May 8, 2001

Six Ways to Position Your Company for Success

 

3. Be superior in recruiting and retaining employees.

Rudy Karsan - Small Rudy Karsan, CEO, Kenexa.
Certain studies indicate that without migration, the United States will be losing more employees through attrition, namely retirement, and other terminations from the labor force versus new entrants coming into the work force.

Small businesses are going to have to be extremely vigilant about ensuring that their employee pool consists of highly effective individuals who are top performers in their organization and meet the values of their business.

In order to take advantage of this trend, I would recommend that the small business owner do a few things:

  1. Have strong measurement around employee performance. These measurements should be individually related to the various functions that employees perform.
  2. Develop measurement techniques to ensure that the existing work force is engaged, motivated, and willing to outperform customers' expectations.
  3. Learning is a primary drive for employees. Make sure that there are adequate vehicles through which your employee base can learn.
  4. Small business owners should make it incumbent that they meet with, on a face-to-face basis, every employee in the company. Suggested guidelines are: Less than 50 employees, meet at least twice per year; significantly less than 50, meet once a quarter; more than 50, develop other communication vehicles including written notes and e-mails to ensure a relationship exists between the leader and the organization.

Robert Hoffman - Small Robert Hoffman, CEO & founder, HRAdvice.com.
According to Electronic Recruiting News, for the 15 years beginning in 2000, the number of 25- to 44-year-olds in the economy will decline from the 1999 peak. The decline will be steep, as there will be 15% fewer workers in this important age group than we have today.
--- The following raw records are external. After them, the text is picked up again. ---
Al3Mo2Si (space group P3112, #151) by DFT (r2SCAN) => formation enthalpy -0.30 eV/atom
Pa4Ge3 (space group I-43d, #220), (110) facet by DFT-PBEsol => surface energy γ 1.62 J/m^2
Ag8MgAl7O16 (space group R-3m) by DFT (r2SCAN) => formation enthalpy -2.09 eV/atom
GaAlGe2TeSe (space group R3m) by r²SCAN+rVV10 => ρ 4.79 g/cm3, decomposition energy (negative if stable) 19 meV/atom, cohesive energy Ec 3.77 eV/atom
Nd2Zn2I (space group P63/mmc) by r²SCAN+rVV10 => ρ 6.82 g/cm3, decomposition energy (negative if stable) 32 meV/atom, density of states at the Fermi energy 0.61 per eV per atom
CaSbBO5 (space group C2/c) by DFT (r2SCAN) => mean atomic volume 10.8 Å³ per atom
AgCa3Si3 (space group C2/m, #12) by DFT (r2SCAN) => calculated energy band gap 0.00 eV
GeSiSe4 (space group I-4, #82) by DFT (r2SCAN) => mean atomic volume 54.1 Å³ per atom
OsCo2Sc12Si2Sb (space group Immm, #71) by DFT (r2SCAN) => maximum local magnetic moment 0.58 Bohr magnetons, magnetization 0.00 T, energetic preference for ferromagnetism over the lowest-lying alternative ordering -4.9 meV per magnetic atom
Co2O3 (space group R-3c) by hybrid DFT (HSE06) => net magnetic moment μ 0.00 μB per atom
Ca2TaRu2 (space group I4/mmm) by DFT (r2SCAN) => formation enthalpy -0.17 eV/atom
Ga3Hg2La (space group Cmcm, #63) by DFT (r2SCAN) => modulus of elasticity in shear 12 GPa, modulus of elasticity in tension 34 GPa
ScGe4Te2 (space group P-3m1, #164) by DFT (r2SCAN) => formation enthalpy -0.48 eV/atom
RuMoSi (space group Pnma, #62) by DFT (r2SCAN) => ρ 8.94 g/cm3, decomposition energy (negative if stable) 52 meV/atom, cohesive energy Ec 5.93 eV/atom, density of states at the Fermi energy 0.50 per eV per atom
Mg30CuSrO32 (space group P4/mmm, #123) by r²SCAN+U (on a learned potential's structures, which DFT didn't relax again where its forces were small, with any size correction from that potential's own relaxations) => migration barrier Em for 3D O diffusion by the vacancy mechanism 2.25 eV
trirutile-type Al2TeO6, (100) facet by r²SCAN+rVV10 => surface energy γ 1.97 J/m^2
Pd2B (space group Pnnm) by DFT (r2SCAN) => elongation of the equilibrium crystal shape 1.12, flatness of the Wulff construction 1.03, fraction of the Wulff shape covered by the predominant {hkl} family 25 %, Wulff-averaged surface energy 1.63 J/m^2, E_f of a 5 nm nanoparticle -0.114 eV/atom, equilibrium crystal shape (ECS) sphericity Ψ 0.95
GaCo2Ge (space group Fm-3m, #225), (110) facet by RPBE => DFT-RPBE adsorption energy E_ads of H -0.06 eV
Al2GeTe2 (space group P-3m1, #164) by r²SCAN+rVV10 => formation enthalpy -0.37 eV/atom
CoRu3 (space group P-6m2) by DFT (r2SCAN) => bulk modulus B 291 GPa
VNi15Si8O32 (space group R-3m, #166) by r²SCANh => band gap calculated with the r2SCANh hybrid functional 1.96 eV
Zr11Lu12PO41N (space group Cm, #8) by HSEsol => net magnetic moment μ 0.00 μB per atom
Sc8Si5 (space group I4/mcm) by DFT (r2SCAN) (remark: the magnetic order is undecided) => maximum local magnetic moment 0.27 Bohr magnetons, magnetization 0.14 T, magnitude of the spin polarisation of the Fermi-level density of states 46 %, energetic preference for ferromagnetism over the lowest-lying alternative ordering 0.0 meV per magnetic atom
Ga11K31Te12 (space group P3, #143) by DFT (r2SCAN) => bulk modulus B 12 GPa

monoclinic N2NpRb (C2/m) | r²SCAN | average QTAIM atomic volume of Rb: 24.4 Å3 | average QTAIM atomic volume of Np: 17.7 Å3 | average QTAIM atomic volume of N: 16.2 Å3
orthorhombic Ag5AlSc6 (Cmmm) | r²SCAN | average QTAIM atomic volume of Sc: 12.2 Å3 | average QTAIM atomic volume of Ag: 27.8 Å3 | average QTAIM atomic volume of Al: 26.5 Å3
orthorhombic GePdYb (Imm2) | r²SCAN | average QTAIM atomic volume of Yb: 15.6 Å3 | average QTAIM atomic volume of Pd: 21.9 Å3 | average QTAIM atomic volume of Ge: 20.3 Å3
monoclinic C3Cl7MoOS2 (Pc) | r²SCAN+U+rVV10 | average QTAIM atomic volume of Mo: 12.4 Å3 | average QTAIM atomic volume of C: 9.0 Å3 | average QTAIM atomic volume of O: 18.3 Å3 | average QTAIM atomic volume of S: 22.4 Å3 | average QTAIM atomic volume of Cl: 29.4 Å3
DFT results

Formula; Space group; Case; Theory; Remark; Top optical phonon [cm⁻¹]; experimental value
AgGa4AlS8; P-42m, #111; -; DFT-HSE06; without LO-TO splitting; 445; -
SrLi2S2; P-3m1; -; vdW-DF3-opt2; without LO-TO splitting; 392; -
Co2Si; P-62m, #189; -; DFT-PBEsol; without LO-TO splitting; 517; -
Hg2SnSiAs4; I-4, #82; +1% biaxial strain parallel to (001); SG4; without LO-TO splitting; 360; -
Li2RaSiS4; I-42m, #121; -; DFT-PBEsol; without LO-TO splitting; 502; -
Ir5Pt3; P4/mmm, #123; pressure: 2.5 GPa; DFT-r2SCAN; without LO-TO splitting; 200; -
La2Co4AsP3; Amm2, #38; -; MACE-MPA-0 (machine-learned potential); without LO-TO splitting; 359; -
Zn2SeTe; R3m, #160; -; r²SCAN+rVV10; without LO-TO splitting; 238; -
SnGeSTe; Pm, #6; -1% biaxial strain parallel to (100); DFT-PBEsol; without LO-TO splitting; 222; -
GaAl2Sb3; C222_1, #20; -; DFT-r2SCAN; without LO-TO splitting; 335; -
TiSi2-type TiGe2; -; -; PET-MAD-S 1.6 (machine-learned potential); without LO-TO splitting; 308; -
Cd3ZnTe4; P-43m, #215; -; DFT-r2SCAN; without LO-TO splitting; 160; -
Fr2K2OI2; I4/mmm, #139; -; r²SCAN+D3(BJ)-ATM; without LO-TO splitting; 256; -
La2PdCuGe2; P-6m2; at 1.5 GPa; DFT-r2SCAN; without LO-TO splitting; 233; -
BaPb3S4; Cmmm, #65; ε_[010] = +1.6%, uniaxial; DFT-r2SCAN; without LO-TO splitting; 249; -
In3Ga2P2Sb3; C2, #5; -; MACE-MPA-0 (machine-learned potential); without LO-TO splitting; 321; -
TlMgGaI2Br4; C2, #5; at the lattice parameters of TlMgInI2Br4; DFT-PBEsol; without LO-TO splitting; 229; -
BaMg2Cu2; I4/mmm, #139; -; DFT-PBEsol; without LO-TO splitting; 249; -
Ir2Rh2Cu; Cm, #8; pressure: 20 GPa; DFT-HSE06; without LO-TO splitting; 264; -
YNiSb; P63/mmc; -; PET-OMat-S (machine-learned potential); without LO-TO splitting; 228; -
Ti2SiN; R3m; -; SevenNet-l3i5 (machine-learned potential); without LO-TO splitting; 480; -
MnFeSn2; Fm-3m, #225; -; HSE12s; without LO-TO splitting; 134; -
SnGeSi6; Pmm2, #25; -; SevenNet-0 (machine-learned potential); without LO-TO splitting; 420; -
PbCO2Cl; C2/m, #12; -; DFT-r2SCAN; without LO-TO splitting; 1651; -
H4NF; P-43m, #215; [110]–[001] shear strain: +3%; DFT-r2SCAN; without LO-TO splitting; 3192; unstrained H4NF (P63mc): highest zone-centre phonon = 2876 cm⁻¹ (powder, Raman spectroscopy)
Ba2HfS2Se2; I4/mmm, #139; -; DFT-PBEsol; without LO-TO splitting; 360; -
Mg6Ga2N; Fm-3m, #225; -; DFT-PBEsol; without LO-TO splitting; 481; -
TaPt5; C2/m; -; DFT-HSE06; without LO-TO splitting; 180; -
SrTiO3; P2_1/m, #11; -; DFT-r2SCAN; without LO-TO splitting; 842; SrTiO3 (cubic perovskite, Pm-3m): highest zone-centre phonon = 546 cm⁻¹ (earlier experimental reports)
LaPtIn3; I4mm, #107; +2% biaxial strain parallel to (001); DFT-PBEsol; without LO-TO splitting; 196; -
1T-HfSe2; P-3m1; at 1.5 GPa; r²SCAN+D3(BJ); without LO-TO splitting; 227; -
AgSn2Te3; Immm; +3% uniaxial strain along [010], other dimensions held; PET-MAD-S 1.6 (machine-learned potential); without LO-TO splitting; 111; -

Attracting and retaining the right skills, can be accomplished by practicing the following techniques:

  1. Determine the singular most compelling reason to join your company. Carve a recruiting niche similar to a product niche. Make sure everyone in your industry and geography knows the reason to join your firm. Determine what makes your business different from the rest and sell the concept to recruits, relentlessly.
  2. Use a skills assessment in the targeting and selection process. For example, if you need creative marketing plans, have candidates produce marketing collateral for you during the assessment process. Merely having the ability to describe marketing plans is not enough. Require specific examples.
  3. Develop networking relationships to identify the talent you seek.
  4. Treat your potential employees as customers. Return calls, get them excited about the position and company and use them to enhance the reputation of your business in the community.
  5. Create innovative attraction tools designed to promote retention, such as sabbaticals after five years of employment, subsidizing graduate degrees, or other non-financial incentives.

4. Gain access to capital by achieving customer traction, validation, and growing revenues.
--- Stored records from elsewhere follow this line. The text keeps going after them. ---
| formula | space group | case | method | remark | result | experimental value |
|---|---|---|---|---|---|---|
| CdHgSe2 | I-42d | Br substituting for Se, 1 in 16 | HSE06 hybrid DFT | - | theoretical largest energy gap near the Fermi level 0.577 eV; theoretical highest occupied to lowest unoccupied eigenvalue gap 0.000 eV | - |
| LiAlTe2 | I-42d | (110) surface, 6.7 Å film | HSE06 hybrid DFT | - | E_vac − E_VBM 6.14 eV | - |
| YAuSi | P6_3mc, No. 186 | (11-20) surface plane, 4.3 Å film | r2SCAN meta-GGA | - | E_vac − E_VBM 4.28 eV | - |
| TaAl7 | Fm-3m, No. 225 | Al_Ta (q = 0), 64-atom cell, Al-rich | SG4 | doubtful | defect formation energy -0.47 eV | - |
| Sc3Rh2In3 | P-62m | (10-10) surface, 6.4 Å film | DFT (PBEsol) | - | density of states N(E) averaged over approximately E_F ± 0.2 eV 0.891 states/eV per atom | - |
| Ta2W3 | P4/mmm, No. 123 | (110) surface plane, 9.0 Å film | r2SCAN meta-GGA | - | density of states N(E) averaged over approximately E_F ± 0.2 eV 0.674 states/eV per atom | - |
| YNi3 | C2/m, No. 12 | Ta_Y (16-fold site), 1 in 9 | DFT (PBEsol) | - | substitutional energy 0.87 eV | - |
| CoNi3Cu2 | P-3m1, No. 164 | - | HSE12s | - | theoretical VBM–CBM gap 0.00 eV | - |
| Ta2MoPt5 | Cmmm, No. 65 | - | DFT (PBEsol) | - | average volume per atom 15.4 A^3/atom | - |
| MgSc2Au | P4/mmm, No. 123 | Mg_Au (q = 0), 32-atom cell | HSE06 hybrid DFT | - | density of states N(E) averaged over approximately E_F ± 0.4 eV 0.383 states/eV per atom | - |
| SnGe3 | Cm | Si substituting for Ge (site 4 of 12), 1 in 36 | r2SCAN meta-GGA | - | density of states N(E) averaged over approximately E_F ± 0.4 eV 0.057 states/eV per atom | - |
| Mn2CuAs2O8 | P-1 | (001) surface, 18.5 Å film | DFT (PBEsol) | - | work function 5.43 eV | - |
| delafossite silver aluminum oxide | R-3m, No. 166 | - | HSE06 hybrid DFT | - | a 2.888 Å; c-axis lattice parameter 18.33 Å; crystal density 6.279 g cm⁻³; nearest-neighbor distance averaged over all atoms 1.966 Å; mean nearest-neighbour (NN) distance of silver for a coordination number of 2 2.102 Å | a = 2.89, c = 18.27 Å (3-layer polytype, powder) |
| CaLaCuTe3 | P2_1/m, No. 11 | - | DFT (PBEsol) | - | Debye temperature from elastic constants 164.6 K | - |
| YHfNi | P4/nmm, No. 129 | (100) surface plane, 13.3 Å film | HSE06 hybrid DFT | - | work function 3.17 eV | - |
| Cs2NaNbOF5 | I4mm, No. 107 | - | r2SCAN meta-GGA | - | density of states N(E) averaged over approximately E_F ± 0.4 eV 0.281 states/eV per atom | - |
| HfZrMoRh | P4mm, No. 99 | V_Hf (q = 0), 32-atom cell, from the pure elements | r2SCAN meta-GGA | - | defect formation energy 4.43 eV | - |
| FeRhNi2 | I4/mmm, No. 139 | - | r2SCAN meta-GGA | - | total magnetic moment per atom 1.38 μB/atom | - |
| CuC4N2H4Cl2 | - | V_Cl (q = 0) in a sheet, 26-atom cell | DFT (PBEsol) | doubtful | E_vac − E_VBM 4.23 eV | - |
| Na2HgSe2 | I4/mmm, No. 139 | (110) surface plane, 9.0 Å film | HSE06 hybrid DFT | - | E_vac − E_VBM 5.61 eV | - |
| Zn6SeTe5 | Cm, No. 8 | V_Te (q = 0) (site 5 of 5), 36-atom cell, from the pure elements | DFT-LDA | doubtful: it includes the strain energy of another functional's geometry | defect formation energy 3.42 eV | - |
| Co4Ni5 | I4/mmm, No. 139 | - | HISS | - | theoretical VBM–CBM gap 0.00 eV | - |
| Pt2AuGa2 | P4/mbm, No. 127 | (100) surface plane, 7.4 Å film | MS-B86bl | doubtful: it includes the strain energy of another functional's geometry | E_surf 1.26 J m⁻² | - |
| Ir4InSe8 | F-43m, No. 216 | (001) surface plane, 10.6 Å film | r2SCAN meta-GGA | - | nearest-neighbor distance averaged over all atoms 2.460 Å; film thickness (nucleus to nucleus) 8.447 Å; shortest nearest-neighbor distance 2.371 Å | - |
Calculations on orthorhombic GaYSe2H2 [Pmm2] with PET-MAD-S 1.6 (machine-learned potential) yield a volume of 16 Å³ per atom.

Calculated properties

DFT (r2SCAN) predicts that tetragonal Mg-Y-Sc-Ni compound MgYScNi2 [I-4m2] (remark: without LO-TO splitting) has a highest phonon wavenumber at q = 0 (without LO–TO splitting) of 335 cm^-1.

DFT (r2SCAN) gives PoO2 [Fm-3m] (+1% biaxial strain in the (001) plane) (remark: without LO-TO splitting) a highest phonon wavenumber at q = 0 (without LO–TO splitting) of 467 cm^-1.

PET-OMat-S (machine-learned potential) gives rhombohedral Mg-Ag-Zn compound Mg2AgZn3 [R-3m] (remark: without LO-TO splitting) a highest phonon wavenumber at q = 0 (without LO–TO splitting) of 264 cm^-1.

SevenNet-0 (machine-learned potential) predicts that LaCu [Cmcm] (remark: doubtful: it relaxed to a cell whose proportions differ from the given one's by over 8%; without LO-TO splitting) has a highest phonon wavenumber at q = 0 (without LO–TO splitting) of 103 cm^-1.

r²SCAN+D3(BJ) predicts that rhombohedral Se [R-3] (at 2 GPa) (remark: without LO-TO splitting) has a highest phonon wavenumber at q = 0 (without LO–TO splitting) of 240 cm^-1. Experiment gives Se (trigonal, P3121) at ambient pressure a highest zone-centre phonon of 237 cm⁻¹ (A1 mode, Raman scattering).

DFT-PBEsol predicts that rhombohedral MgSnBr6 (magnesium tin bromide) [R-3] (remark: without LO-TO splitting) has a highest phonon wavenumber at q = 0 (without LO–TO splitting) of 226 cm^-1.

DFT (r2SCAN) predicts that tetragonal SrAg2S2 (strontium silver sulfide) [I41/amd] ([110] axis strained uniaxially by +2%) (remark: without LO-TO splitting) has a highest phonon wavenumber at q = 0 (without LO–TO splitting) of 340 cm^-1.

DFT-PBEsol predicts that tetragonal In-Sn-Pb compound In2SnPb [I-4m2] (+2% uniaxial deformation along [010], cell otherwise fixed) (remark: without LO-TO splitting) has a highest phonon wavenumber at q = 0 (without LO–TO splitting) of 100 cm^-1.

DFT (r2SCAN) predicts that ZnIn3PTe4 [P1] (remark: without LO-TO splitting) has a highest phonon wavenumber at q = 0 (without LO–TO splitting) of 316 cm^-1.

DFT-PBEsol predicts that tetragonal SrTiO3 (under +3.6% shear between [110] and [001]) (remark: without LO-TO splitting) has a highest phonon wavenumber at q = 0 (without LO–TO splitting) of 818 cm^-1. As measured, unstrained SrTiO3 (cubic perovskite, Pm-3m) has a highest zone-centre phonon of 544 cm⁻¹ (single crystal, 300 K, infrared ellipsometry).

PET-MAD-S 1.6 (machine-learned potential) gives rhombohedral Al4 As7 In4 N1 [R3m] (remark: without LO-TO splitting) a highest phonon wavenumber at q = 0 (without LO–TO splitting) of 711 cm^-1.

vdW-DF2 predicts that Ba2LaBiO6 [Fm-3m] (remark: without LO-TO splitting) has a highest phonon wavenumber at q = 0 (without LO–TO splitting) of 628 cm^-1.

Guy Kawawsaki - Small Guy Kawasaki, cofounder, chairman & CEO, Garage.com.
The most important issue will be access to capital. Many innovative and growing young companies can't raise the capital they need to survive and flourish in this tough environment. Smart startups will do whatever it takes to get customer traction, validation, and, most importantly, significant and growing revenues. Revenues and customer traction are critically important to illustrate to potential investors that the company has tremendous potential and deserves an investor's attention and capital.

5. Spend more on technology.

Brad Brown - SmallBradley D. Brown, chairman of the Board, cofounder, TUSC.
Accept and recognize that you (along with every business) are in the information technology (IT) business. Take advantage of this current time-standing-still moment and invest in IT and you will outpace the competition.

Lillian Vernon - Small Lillian Vernon, founder & CEO, Lillian Vernon Corp.
The right computer systems offer companies of all sizes the opportunity to expand their business efficiently to save time and money. The key is to invest in state-of-the-art technology and good information technology professionals. You might need to hire an information technology consultant who offers a full range of services but be sure to check references carefully.

Glenn Weadock - Small Glenn Weadock, president & cofounder, Independent Software, Inc.
Companies that can take a hard look at sophisticated computer and communications equipment and software and make decisions based on real world business needs will gain a leg up on companies that simply automate because they feel they must.